What makes the beginning of her story so poignant is that my Grandma could not wait to begin her journey of life & love and therefore it’s fitting that she wanted to stay for as long as possible on this earth. For well over 102 years my Grandma graced us with a beautiful presence. I feel very fortunate and blessed to have a Grandma whose spirit wanted so much to be a part of living, loving, sharing and caring for so long. In my Grandma’s eyes I could do no wrong. In fact, in her eyes, I’m perfect in every way and walk on water! I can’t even imagine what life will be without hearing “OOOOOO Debbie, I love you so much!’

I could tell you stories about sleep overs, going to see the Christmas lights and the live sheep in the nativity scene then McDonalds. I could tell you about the little game we played every Passover when she would sneak me pieces of my favorite Pastel then yell at me to stop eating it or there wouldn’t be enough, yet she’d actually made a smaller 2nd one. I could tell you how only a few month’s ago we were having breakfast and she said “Debbie, you know what I need? I need a boyfriend. A younger man cause anyone my age is just too old.” Yes I could go on and on with wonderful stories but what they all come down to is LOVE. Pure, all-encompassing LOVE!

My Grandma taught us how to love so deeply that it transcends everything. Her  whole life was a love story. She taught us about the power of love. Not just any love but that unconditional love that we search for and is written about in sonnets. Of course she was human and bickered, held grudges, and there were some people she just plain didn’t like but lady that she was, she was always cordial; BUT when it came to the grandchildren and great-grandchildren, well, we  walked on water. and we ALL were her favorites. Personally, I think this is how a Grandma is supposed to be. Grandma’s understand unconditional love when it comes to their Grandchildren and Grandchildren experience and learn this love from their Grandma’s. It is the grandest legacy anyone can leave. The legacy of love.

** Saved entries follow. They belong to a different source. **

Relaxed crystal structures

Na4CdTl3 (P-4m2), relaxed in r2SCAN:
{"group": "P-4m2", "cell": {"a": 5.196, "c": 7.532}, "sites": [["Na", "1a", 0, 0, 0], ["Na", "1c", 0.5, 0.5, 0.5], ["Na", "2g", 0, 0.5, 0.2497], ["Cd", "1b", 0.5, 0.5, 0], ["Tl", "1d", 0, 0, 0.5], ["Tl", "2g", 0, 0.5, 0.7569]]}

CdAl3Sb4 (I-42m), relaxed in r2SCAN:
{"group": "I-42m", "cell": {"a": 6.198, "c": 12.696}, "sites": [["Cd", "2a", 0, 0, 0], ["Al", "2b", 0, 0, 0.5], ["Al", "4d", 0, 0.5, 0.25], ["Sb", "8i", 0.2594, 0.2594, 0.129]]}
Relaxed point defects in MgY3Ni2Ag (Pmmn)

Each is one defect in a periodic cell, named by the atoms that it adds and removes. Nearby atoms may have rearranged, and its site needn't be the most stable one. Unless it was free, the lattice is the bulk crystal's, which may come from another functional.

One interstitial H atom (Ag4HMg4Ni8Y12, net moment 1.3 μB), relaxed in r2SCAN with the lattice free:
29
Lattice="3.7945 0 21.7651 0 3.707 -21.7651 0 0 43.5301" pbc="T T T"
Ag 0.927 2.78 -7.963
Ni 0.952 2.78 -5.143
Mg 0.949 0.926 0.822
Y 2.846 2.78 2.887
Ni 0.949 0.926 3.687
Y 0.942 2.78 6.08
Y 0.929 2.78 9.668
Y 2.846 0.918 12.085
Ag 0.971 2.78 13.802
Y 2.846 0.925 15.668
Ni 0.946 2.78 16.622
Ni 2.847 2.78 18.06
Y 0.949 0.926 18.859
Mg 2.847 2.78 20.923
Mg 0.949 0.926 22.587
Y 2.847 2.78 24.653
Ni 0.949 0.926 25.452
Ni 2.847 0.923 26.888
Y 0.957 2.78 27.846
Ag 2.847 0.888 29.709
Y 0.969 2.78 31.433
H 2.847 2.78 32.628
Y 2.847 0.934 33.85
Y 2.847 0.928 37.433
Ni 2.847 2.78 39.823
Y 0.949 0.926 40.624
Mg 2.847 2.78 42.688
Ni 2.847 0.93 48.653
Ag 2.847 0.965 51.474

Relaxed structures: Zn2HfSnO6

Hydrostatic pressure was applied to Zn2HfSnO6. The atoms and the lattice relaxed at each pressure.

Zn2HfSnO6 (R3), relaxed in PBEsol (VASP):
{"group": "R3", "cell": {"a": 5.273, "c": 14.179}, "sites": [["Hf", "3a", 0, 0, 0.498], ["O", "9b", 0.0141, 0.3142, 0.0943], ["O", "9b", 0.0156, 0.7031, 0.5952], ["Sn", "3a", 0, 0, 0.0006], ["Zn", "3a", 0, 0, 0.2217], ["Zn", "3a", 0, 0, 0.7142]]}

Zn2HfSnO6 (R3), at 4 GPa, relaxed in PBEsol (VASP):
{"group": "R3", "cell": {"a": 5.243, "c": 14.044}, "sites": [["Hf", "3a", 0, 0, 0.5024], ["O", "9b", 0.0333, 0.3545, 0.5718], ["O", "9b", 0.036, 0.6807, 0.071], ["Sn", "3a", 0, 0, 0], ["Zn", "3a", 0, 0, 0.2862], ["Zn", "3a", 0, 0, 0.7802]]}

Zn2HfSnO6 (R3), at 8 GPa, relaxed in PBEsol (VASP):
{"group": "R3", "cell": {"a": 5.217, "c": 13.918}, "sites": [["Hf", "3a", 0, 0, 0.5029], ["O", "9b", 0.0332, 0.3563, 0.5713], ["O", "9b", 0.0356, 0.6792, 0.0706], ["Sn", "3a", 0, 0, 0.0006], ["Zn", "3a", 0, 0, 0.2866], ["Zn", "3a", 0, 0, 0.7813]]}

Zn2HfSnO6 (R3), at 16 GPa, relaxed in PBEsol (VASP):
{"group": "R3", "cell": {"a": 5.173, "c": 13.68}, "sites": [["Hf", "3a", 0, 0, 0.5041], ["O", "9b", 0.033, 0.3594, 0.5706], ["O", "9b", 0.0351, 0.6766, 0.0701], ["Sn", "3a", 0, 0, 0.0017], ["Zn", "3a", 0, 0, 0.287], ["Zn", "3a", 0, 0, 0.7825]]}

Relaxed structures: Ti2Co

Films of Ti2Co were cut with (001), (100), (110) or (101) faces. Each has the bulk's composition, and bare surfaces. Indices refer to the conventional cell of the ordered crystal (I4/mmm). On the cubic axes of the simpler crystal in which Ti and Co aren't told apart, (001) is of the type {100}, (100) is of the type {100}, (110) is of the type {110} and (101) is of the type {310}. The in-plane lattice was held at the bulk's, and all atoms relaxed.

The (001) surface of Ti2Co (I4/mmm), 9.5 Å film, spin-polarized, relaxed in PBEsol:
6
Lattice="2.9531 0 0 0 2.9531 0 0 0 20.6713" pbc="T T F"
Ti 0 0 6.568
Co 1.477 1.477 7.827
Ti 0 0 9.422
Ti 1.477 1.477 11.249
Co 0 0 12.844
Ti 1.477 1.477 14.103

The (100) surface of Ti2Co (I4/mmm), 11.8 Å film, spin-polarized, relaxed in PBEsol:
24
Lattice="9.4537 0 0 0 2.9531 0 0 0 23.3358" pbc="T T F"
Ti 1.443 1.477 6.548
Ti 8.01 1.477 6.548
Co 4.727 1.477 6.778
Co 0 0 7.897
Ti 3.257 0 7.966
Ti 6.196 0 7.966
Ti 1.462 1.477 9.457
Co 4.727 1.477 9.49
Ti 7.992 1.477 9.457
Co 0 0 10.938
Ti 3.249 0 10.926
Ti 6.205 0 10.926
Ti 1.478 1.477 12.41
Co 4.727 1.477 12.397
Ti 7.976 1.477 12.41
Co 0 0 13.846
Ti 3.265 0 13.879
Ti 6.189 0 13.879
Ti 1.469 1.477 15.37
Co 4.727 1.477 15.438
Ti 7.984 1.477 15.37
Co 0 0 16.558
Ti 3.284 0 16.787
Ti 6.17 0 16.787

The (110) surface of Ti2Co (I4/mmm), 10.4 Å film, spin-polarized, relaxed in PBEsol:
15
Lattice="4.1763 0 0 -2.0882 4.7268 0 0 0 21.3526" pbc="T T F"
Ti 0 1.377 6.533
Ti 2.088 3.349 6.533
Co 2.088 0 6.684
Co 0 0 8.542
Ti 2.088 1.494 8.577
Ti 0 3.233 8.577
Co 2.088 0 10.676
Ti 0 1.464 10.676
Ti 2.088 3.263 10.676
Co 0 0 12.81
Ti 2.088 1.494 12.776
Ti 0 3.233 12.776
Co 2.088 0 14.668
Ti 0 1.377 14.82
Ti 2.088 3.349 14.82

The (101) surface of Ti2Co (I4/mmm), 11.3 Å film, spin-polarized, relaxed in PBEsol:
12
Lattice="2.9531 0 0 -1.4765 4.9521 0 0 0 23.3971" pbc="T T F"
Ti 1.477 0.692 6.585
Co 1.477 4.2 7.604
Ti 0 2.216 8.349
Ti 1.477 0.1 9.347
Co 1.477 3.143 10.269
Ti 0 1.358 11.27
Ti 0 4.143 12.127
Co 1.477 2.359 13.129
Ti 0 0.449 14.051
Ti 0 3.286 15.048
Co 1.477 1.302 15.793
Ti 1.477 4.809 16.812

These last few years I loved watching Gram watch US at family gatherings. She would sit and look around at all of us talking and just beam with joy. This past month I went to see her every other day and honestly I wouldn’t give back one moment of that time. I will cherish the day after we were told she probably wouldn’t make it until morning and I arrived to find her sitting in a chair smiling. That very day she beat me at gin….twice! Those Doctors didn’t know my Grandma! 🙂

We got to ‘hang out’ and had some very special loving moments. Those moments allowed us many many kisses and time to tell each other I love you and that everything would be OK when she decided to leave. In the end, no regrets, nothing left unsaid, only LOVE.

The earlier quote from the Kabbalah said that the soul is emanated from the mystery of the highest level. That mystery is LOVE. Grandma lived that love and passed it on to US and to all who knew her. My Grandma left fulfilled, loved and complete. She departed this world filled with the fullness of all the worlds, the world above and the world below….the world of love.

In loving memory of my Grandma Sara. She is dancing with the angels and walking hand in hand with her beloved, my Grandpa. I love you Grandma!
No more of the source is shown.